The strength of the currency has kept a lid on tradable inflation, with the consumers price index is sitting at 0.9 per cent, below the central bank's target band of between 1 per cent and 3 per cent, and giving governor Graeme Wheeler room to keep the official cash rate at a record-low 2.5 per cent.
"Exchange rates do eventually adjust in line with underlying economic conditions, often at a rapid pace," the bank said in its March monetary policy statement. "If the exchange rate were to decline rapidly, this would add to inflationary pressures, and monetary policy would need to respond."
The kiwi dollar has climbed to levels that don't match the underlying economic conditions, and those periods can be protracted, the bank said. Some of that strength has been attributed to the central bank's firmer policy stance, it said.
"Though the New Zealand dollar also reflects high terms of trade and recent improvements in market sentiment, the relative performance and outlook of the domestic economy have contributed to New Zealand interest rates being higher than in most trading partners and the New Zealand dollar remaining persistently elevated," the bank said.
The work the currency is doing to keep rates low also holds inflation risks if it stokes greater momentum in the housing market, the bank said.
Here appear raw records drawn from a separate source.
Values estimated by a neural network for possibly hypothetical materials:

ML-r2SCAN gives warwickite MgScO(BO₃) (at T = 300 K) a monoisotopic lattice thermal conductivity of 6.2 W/m-K.
ML-r²SCAN+rVV10 gives a-Zn₁₆.₆Zr₇.₅In₆.₈W₆.₈O₆₂.₃ (remark: a learned potential made the glass) a mass per unit volume of 6.19 g/cm^3.
ML-r2SCAN predicts that a-HfSiO₄ covered by AlNb, interfacial oxygen 2 nm⁻² (remark: a learned potential made the glass) has a work of adhesion Wad for rigid separation of 1.54 J/m².
ML-r2SCAN gives LaPtAu₄ in R3m a predicted band gap of 0.00 eV.
ML-r2SCAN predicts that Zr₂Co₃Sn₅Pt₁₀ in Amm2 has a ΔHf of -0.54 eV/atom.
ML-r2SCAN predicts that a-Si₂₃.₇Ti₁₂.₂O₄₈.₇N₁₅.₄ (remark: a learned potential made the glass) has a form. energy of -2.43 eV/atom.
ML-r²SCAN+rVV10 with HSE06 band edges gives Fm-3m LaMg3(111) on R-3 Y6WO12(10-11) (remark: this method failed a lab check) an n-type Schottky barrier of 0.21 eV.
an ML model of a learned potential gives a-Si₁₄.₅La₁₁.₉Al₁₀.₈O₆₂.₉ a density (d) of 3.91 g/cm^3.
ML-r2SCAN gives a-HfO₂ covered by Pt₃Bi, interfacial oxygen 2 nm⁻² (remark: a learned potential made the glass) a work of adhesion Wad for rigid separation of 1.53 J/m².
ML-r2SCAN gives a dilute Mn dopant in W in Pm3̄n an impurity solution energy relative to its pure element of 0.48 eV.
ML-r2SCAN gives the (0001) surface of PtCu₂Ta₈Zn in R3m a surface formation energy of 2.28 J/m².
ML-r2SCAN predicts that the (010) surface of LaZrNi in Cc has a workfunction of 2.94 eV.
ML-HSE06 gives Sr2ThO4 in Pbca a modulus of elasticity in shear of 44.9 GPa.
ML-r2SCAN predicts that Nb₂Ni in I4/mmm has an electrical resistivity at 300 K of 25.5 μΩ·cm.
ML-r2SCAN predicts that BaRh2Ga5 in Immm has a plasma energy of 4.41 eV.
ML-r2SCAN gives a neutral Fe vacancy in Mn2FeGe in Fm-3m (Fe-rich) an E_f of 0.32 eV.
an ML model of a dielectric-dependent hybrid + SOC predicts that the interface of KTaO₃ with Pb₀.₅Ba₀.₅TiO₃ on KTaO₃(001) (remark: this method failed a lab check) has a barrier height for holes going from KTaO₃ to Ba₀.₅Pb₀.₅TiO₃ of -0.95 eV.
ML-r2SCAN predicts that the neutral Zn vacancy in Zr₅Zn₂ in R3 (under zinc-rich conditions) has an E_f of 2.13 eV.
ML-r²SCAN with HSE06 band edges predicts that Ge substituting for As in CaAs₂O₆ in P3̄1m (remark: further charges may be stable) has a (-/0) thermodynamic transition level above the valence band edge of 1.79 eV.
ML-r²SCAN+D4 predicts that BaSi7P10 in P1 has a predicted band gap of 0.95 eV.
ML-r2SCAN predicts that TaNbPdInAs₂ in Pmm2 has a modulus of elasticity in shear of 51 GPa.
ML-r2SCAN gives the (100) surface of RuRh in Pmma a workfunction of 5.02 eV.
ML-r²SCAN+rVV10 predicts that NaLiSbAsO₆ in R3 has an average electron effective mass of 0.49 mₑ.
ML-HSE06 + SOC gives the interface of In₀.₂₅Al₀.₆₈₇₅Ga₀.₀₆₂₅As₀.₇₅P₀.₂₅ with Al₀.₇₅Ga₀.₂₅As₀.₈₇₅Sb₀.₁₂₅ on GaAs(110) (remark: this method failed a lab check) a barrier height for holes going from In₀.₂₅Al₀.₆₈₇₅Ga₀.₀₆₂₅As₀.₇₅P₀.₂₅ to Al₀.₇₅Ga₀.₂₅As₀.₈₇₅Sb₀.₁₂₅ of -0.26 eV.
ML-r²SCAN+U gives the (001) surface of Ba₃Sr₃In₂Ni₂O₁₂ in P1̄ (from the bulk band edges) a valence band maximum below the vacuum level of 3.89 eV.
ML-r2SCAN gives the (0001) surface of BaZnAsO in P3̄m1 a workfunction of 2.45 eV.
ML-r2SCAN gives the neutral Sc vacancy in Gd₄Sc₃B₆ClO₁₉ in R3̄ (under scandium-rich conditions) an E_f of 14.75 eV.
ML-r²SCAN+rVV10 gives La₂GeI₂(0001)/TiN(100) (remark: this method failed a lab check) a separation work of 0.54 J/m².
ML-r2SCAN gives the (001) surface of BaCrS2 in P4/nmm a workfunction of 2.98 eV.
ML-r2SCAN predicts that the (100) surface of NaSbO₃ in Pbcm (from the bulk band edges) has a valence band maximum below the vacuum level of 7.22 eV.
ML-r2SCAN predicts that a dilute Sc dopant in La in Fm3̄m has an impurity solution energy relative to its pure element of 0.41 eV.
ML-r²SCAN+rVV10 gives Cs₂MgZnAs₂ in Ibam an average LTC at 300 K excluding isotope scattering, from r2SCAN Boltzmann transport calculations of 1.85 W/m-K.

Auckland's bubbling property market, where there's a lack of supply to meet increasing demand, is seen as a growing risk to the nation's financial stability.
Last month, Wheeler told the New Zealand Manufacturers' and Exporters' Association the kiwi dollar is significantly over-valued, and he "will intervene when the circumstances are right."
The Reserve Bank can intervene in currency markets when the kiwi is at exceptional levels that aren't justified, is consistent with monetary policy, and when it will work.
The high dollar has become an increasingly heated political issue, with an Opposition party inquiry into what it has called a crisis in New Zealand manufacturing, the Labour Party calling for monetary policy to target more than just low inflation and the Green Party arguing the case for quantitative easing, or printing money.